I'm going to make a bold move and declare today to be "Parental Guilt Day," a decision inspired by a pair of articles from the Washington Post. The pieces are based on a University of Maryland study, started in 1965, about how parents spend their time -- and have some interesting revelations. For example, the mother-focused piece, "Despite Mommy-Guilt, Time With Kids Increasing," reveals that most married moms today are actually spending slightly more time actively involved with their children than their counterparts were in 1965 -- 14.1 hours, up from 10.2. As for the guys, an article based on the same study, called "Fathers Are No Longer Glued to Their Recliners," says that their time spent with their kids and doing housework has increased nearly threefold since 1965. (Their numbers continue to lag way behind mothers', but still.) And apparently if you add up the time spent at home with time spent at paid jobs, men and women are about equal, averaging 65 hours a week for women and 64 for men.
The biggest message I'm taking away from these articles is that regardless of what either sex is doing, parenthood is still really, really hard.
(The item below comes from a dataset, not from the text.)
Calculations on Sr9La6Al6Re2Tc2O35 [C2/m] with r2SCAN meta-GGA yield a formation energy of -3.10 eV per atom.
Calculations on MgCoS2 (magnesium cobalt sulfide) [Pna2_1] with r²SCAN+rVV10 yield a formation energy of -1.02 eV per atom.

But there's some good news in there -- fathers are much more directly involved in children's lives than their fathers were (in one touching example in the dad article, a man admits to feeling lucky that, unlike his own father, he's had the joy of holding his baby on his chest as it slept). And mothers who have enough money have found one way to "do it all": outsource the housework -- a trend that's obviously not viable for people who can't afford a maid, but at least is helping some women balance their jobs and families in a way that doesn't scrimp too much on either.
One other interesting point about why mothers might still be feeling guilty: The article on mothers points out that while moms today are spending more "primary time" with their kids (defined as time in which they're actively engaged in doing something with their children) than before, there's no way to measure what researchers call "accessibility," described by the Post as "when a parent might be uninvolved but is around to be called on -- inside the house, for example, when the children are in the back yard." As William Doherty, a family studies professor at the University of Minnesota, said to the Post, that means that "you may get home from work at 4:30 and spend hours interacting with your child, but you may feel bad that you weren't around all day."
A 2005 poll by the Post showed that "74 percent of mothers nationally said motherhood was more demanding than it had been for the previous generation," but I can't help wondering whether motherhood itself is more demanding, or if mothers (and fathers, too) have become more demanding of themselves.